Let $\mathbb{P}^2$ denote the projective plane.
Given (no need to prove) that $H_1(\mathbb{P}^2) \cong \mathbb{Z}_2$ ,$H_2(\mathbb{P}^2) \cong 0$ and the open Möbius band $M$ is homotopy equivalent to $\mathbb{S}^1$.
a), Show $\mathbb{P}^2$ is not deformable into $M$.
b), Is $\mathbb{P}^2$ deformable into any proper subspace?

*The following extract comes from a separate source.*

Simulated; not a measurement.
{"formula": "La2Ag2O2TeSe", "space_group": "P4mm", "property": "point defect", "of": {"defect": "N on Te's site"}, "method": {"name": "HSE06 supercell at one k-point, with the atoms held where r²SCAN left them after a search in PBEsol, and corrected for its size", "program": "VASP 6.6.1, with our DFT code for the band gap and the permittivities, and pydefect 0.10.1 for the correction"}, "notes": ["Charges from +1 to −1 were calculated, in a supercell of 64 atoms whose images lie 11.8 Å apart. There, at one mean-value k-point, away from Γ, VASP relaxed twelve defect structures with PBEsol, and then, with r²SCAN, the best at each charge that the defect held. A relaxation stops, often at its first step in the second functional, once it is predicted to gain under 4 meV more in the first or 8 meV in the second, and that gain is counted. One that runs out of steps may have up to 50 meV left. The size correction (after Kumagai and Oba) uses a static permittivity of 17 to 23 by axis.", "The remaining notes are on the crystal's structure and ground state.", "r²SCAN puts Cu's and Ag's filled d levels too high, so such a compound's gap is typically 0.6 to 1.1 eV too narrow, and can close.", "With spin–orbit coupling a gap in r²SCAN is usually too narrow, so it needn't be nearer the real one than the gap without."], "caution": "Some of these results are doubtful; see the notes after them.", "structure": {"cell": {"a": 4.183, "c": 9.701}, "sites": [["Ag", "2c", 0.5, 0, 0], ["La", "1a", 0, 0, 0.3555], ["La", "1b", 0.5, 0.5, 0.5995], ["O", "2c", 0.5, 0, 0.4788], ["Te", "1a", 0, 0, 0.7943], ["Se", "1b", 0.5, 0.5, 0.1888]], "relaxed_in": "r²SCAN", "starting_structure": "a calculated one from the Open Quantum Materials Database"}, "values": {"host_band_gap_eV": 2.05, "stable_charges": [1, -1], "transition_levels": [{"charges": "+1/-1", "above_valence_band_eV": 0.63, "below_conduction_band_eV": 1.42}]}, "ground_state": {"method": "r²SCAN", "program": "our DFT code", "energy_above_hull_meV_per_atom": 3, "magnetic_order": "none"}, "notes_on_the_results": {"notes": ["VASP then ran HSE06 on three of the defect's structures and on the perfect cell, with the atoms held. Those are the states that were stable in r²SCAN or might become so, and the hybrid hasn't tested any other charge. The valence-band top is the perfect cell's highest level, moved by r²SCAN's step from its k-point to the true top, and the gap of 2.0 eV is HSE06's by our DFT code. These values leave out spin–orbit coupling, which narrows the ground state's gap by 0.19 eV.", "As the Fermi level rises through the gap, the defect's charge goes from +1 to −1. (+1/−1) lies 0.63 eV above the valence-band top and 1.42 eV below the conduction-band bottom. It takes more than one electron at once (negative U), and there the charge 0 lies 0.27 eV higher.", "Counting from the valence-band top, the study from r²SCAN's energies, in the same gap, has (+1/−1) at 0.53 eV.", "At a charge of −1, it has 2 Ag at 2.04 to 2.17 Å and 2 La at 2.50 to 2.53 Å, where Te had 4 Ag at 2.89 Å and 4 La at 3.51 Å (of which 2 Ag are now 3.34 to 3.60 Å away and 2 La are now 4.05 to 4.08 Å away), and lies 1.1 Å off the site, and one Ag atom has moved 2.1 Å towards the defect's site. At a charge of +1, it has 2 Ag at 2.12 to 2.93 Å, 1 Te at 2.14 Å and 2 La at 2.53 to 2.59 Å, where Te had 4 Ag at 2.89 Å and 4 La at 3.51 Å (of which 2 Ag are now 4.10 to 4.76 Å away and 2 La are now 5.00 to 5.07 Å away), and lies 2.1 Å off the site, and 2 Ag atoms have moved 0.8 Å off their sites.", "At a charge of +1 at least one starting structure didn't settle, or rearranged the whole cell, and is left out.", "At a charge of +1 it has moved so far that it is really an interstitial beside a vacancy. Only the nearest neighbours are listed, so longer bonds may be left out."], "on_the_method": {"known_error": "Only two deep acceptors' levels were checked, which were 0.06 and 0.13 eV deeper than measured."}}, "run_times": {"this_property": ["Our DFT code, r²SCAN single point (8 atoms, 64 k-points): 11 s on 4 vCPUs (AMD EPYC).", "Our DFT code, HSE06 single point with band energies (8 atoms, 64 k-points, bands at 1 k-point): 46 s on 16 vCPUs (AMD EPYC).", "Our DFT code, r²SCAN single point with band energies (8 atoms, 147 k-points, bands at 4 k-points): 12 s on 4 vCPUs (AMD EPYC).", "Our DFT code, r²SCAN DFPT Γ-point phonons, permittivity and Born charges with their ground state (8 atoms, 100 k-points, further k-points of its own for the field's response): 39 s on 16 vCPUs (AMD EPYC).", "pydefect, finite-size charge corrections, 11 runs: 2 to 3 s each on 4 vCPUs, summing to 24 s.", "Its runs, timed or not, include those on the perfect crystal, and the semilocal search for the defect's structures."]}}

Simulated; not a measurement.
{"series": "Zn at the grain boundaries of Rh (fcc)", "what_changes": "the boundary", "about": "These values are gathered from the members' own records, and the series may have further members that aren't given here. A pair of members is compared in the methods that have both. The methods disagree on it if two put it in opposite orders, each by more than any stated margin, and it's otherwise too close to tell if one is within that margin. Signs are counted likewise. A percentage is null where the mean size is within the margin. Agreement between methods doesn't show that they're right.", "quantities": [{"quantity": "segregation energy, in eV: the guest's lowest form at the boundary less its lowest in the bulk, so negative where it's bound", "methods_and_checks": ["r²SCAN relaxations, from a learned potential's search, with the other methods as single points on those structures, scaled to their own lattices. They're at 0 K, with one guest in a small periodic cell. In our tests on 14 cases in metals, twice the area moved the lowest segregation energy by 0.04 eV on average (6% of the mean size, and at most 0.20 eV), and the change in the work of separation by 0.05 eV on average (5% of the mean size, and at most 0.39 eV). Harder searches on other potentials found a form over 0.05 eV lower, in the bulk or at the boundary, in none of 40 random cases, and on the faces in 1 of 40. This sort missed its lab check, of segregation energies in metals. Differences between guests' enthalpies in one metal were off by 0.43 eV, or 139% of their measured size. The median of three of our higher-energy boundaries stood for a polycrystal. Ours is the lowest site's energy at 0 K, while a measurement is made hot, and averages over many sites."], "members": [{"member": "Σ11 (113)[1-10] symmetric tilt boundary", "r²SCAN": -0.13, "PBEsol": -0.16, "RPBE": -0.13}, {"member": "Σ5 (001) twist boundary", "r²SCAN": -0.21, "PBEsol": -0.26, "RPBE": -0.21}, {"member": "Σ5 (210)[001] symmetric tilt boundary", "r²SCAN": -0.25, "PBEsol": -0.32, "RPBE": -0.24}], "agreement": {"margin": 0.05, "all methods": {"on_each_member's_sign": {"agree": 3, "disagree": 0}, "on_each_pair's_order": {"agree": 2, "disagree": 0, "too_close_to_tell": 1}}, "PBEsol against r²SCAN": {"on_each_member's_sign": {"agree": 3, "disagree": 0}, "on_each_pair's_order": {"agree": 2, "disagree": 0, "too_close_to_tell": 1}, "mean_difference": -0.05, "mean_absolute_difference_as_percent_of_the_mean_size": 25.4, "mean_absolute_difference_in_changes_between_members_as_percent_of_their_mean_size": 33.3}, "RPBE against r²SCAN": {"on_each_member's_sign": {"agree": 3, "disagree": 0}, "on_each_pair's_order": {"agree": 2, "disagree": 0, "too_close_to_tell": 1}, "mean_difference": 0.00333, "mean_absolute_difference_as_percent_of_the_mean_size": 1.7, "mean_absolute_difference_in_changes_between_members_as_percent_of_their_mean_size": 8.3}}}, {"quantity": "change in the ideal work of separation, in eV for each guest, when the boundary is parted into two free faces, with the guest in its lowest form on or just under either face", "methods_and_checks": ["r²SCAN relaxations, from a learned potential's search, with the other methods as single points on those structures, scaled to their own lattices. They're at 0 K, with one guest in a small periodic cell. In our tests on 14 cases in metals, twice the area moved the lowest segregation energy by 0.04 eV on average (6% of the mean size, and at most 0.20 eV), and the change in the work of separation by 0.05 eV on average (5% of the mean size, and at most 0.39 eV). Harder searches on other potentials found a form over 0.05 eV lower, in the bulk or at the boundary, in none of 40 random cases, and on the faces in 1 of 40. This sort passed its lab check, of the sign of a guest's effect on cohesion in metals. Most of those measurements are loose, and the size of the change is unchecked."], "members": [{"member": "Σ11 (113)[1-10] symmetric tilt boundary", "r²SCAN": -0.54, "PBEsol": -0.67, "RPBE": -0.56}, {"member": "Σ5 (001) twist boundary", "r²SCAN": -0.38, "PBEsol": -0.43, "RPBE": -0.37}, {"member": "Σ5 (210)[001] symmetric tilt boundary", "note": "In r²SCAN, on the faces, the cell without the guest is magnetic, which may be an artefact.", "r²SCAN": -0.67, "PBEsol": -0.78, "RPBE": -0.65}], "agreement": {"margin": 0.05, "all methods": {"on_each_member's_sign": {"agree": 3, "disagree": 0}, "on_each_pair's_order": {"agree": 3, "disagree": 0}}, "PBEsol against r²SCAN": {"on_each_member's_sign": {"agree": 3, "disagree": 0}, "on_each_pair's_order": {"agree": 3, "disagree": 0}, "mean_difference": -0.0967, "mean_absolute_difference_as_percent_of_the_mean_size": 18.2, "mean_absolute_difference_in_changes_between_members_as_percent_of_their_mean_size": 27.6}, "RPBE against r²SCAN": {"on_each_member's_sign": {"agree": 3, "disagree": 0}, "on_each_pair's_order": {"agree": 3, "disagree": 0}, "mean_difference": 0.00333, "mean_absolute_difference_as_percent_of_the_mean_size": 3.1, "mean_absolute_difference_in_changes_between_members_as_percent_of_their_mean_size": 13.8}}}]}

My approach for a): If one assumes $\mathbb{P}^2$ is deformable into $M$, then the short exact sequence $H_2(S^1) \overset{i_{*}} \to H_2(\mathbb{P}^2) \overset{j_{*}} \to H_2(\mathbb{P}^2,S^1) \overset{\partial} \to H_1(S^1)$ has the property that $i_{*}$ is epimorphism, $j_{*}$ is trivial and $\partial$ is monomorphism, moreover one has $H_1(M) \cong H_1(\mathbb{P}^2) \oplus H_2(\mathbb{P}_2,M)$ which is equivalent to $\mathbb{Z} \cong \mathbb{Z}_2 \oplus H_2(\mathbb{P}_2,M)$. My aim for the next step is to show $H_2(\mathbb{P}_2,M)$ has finite order for contradiction to the assumption, is there anyway to achieve this by the exact sequence?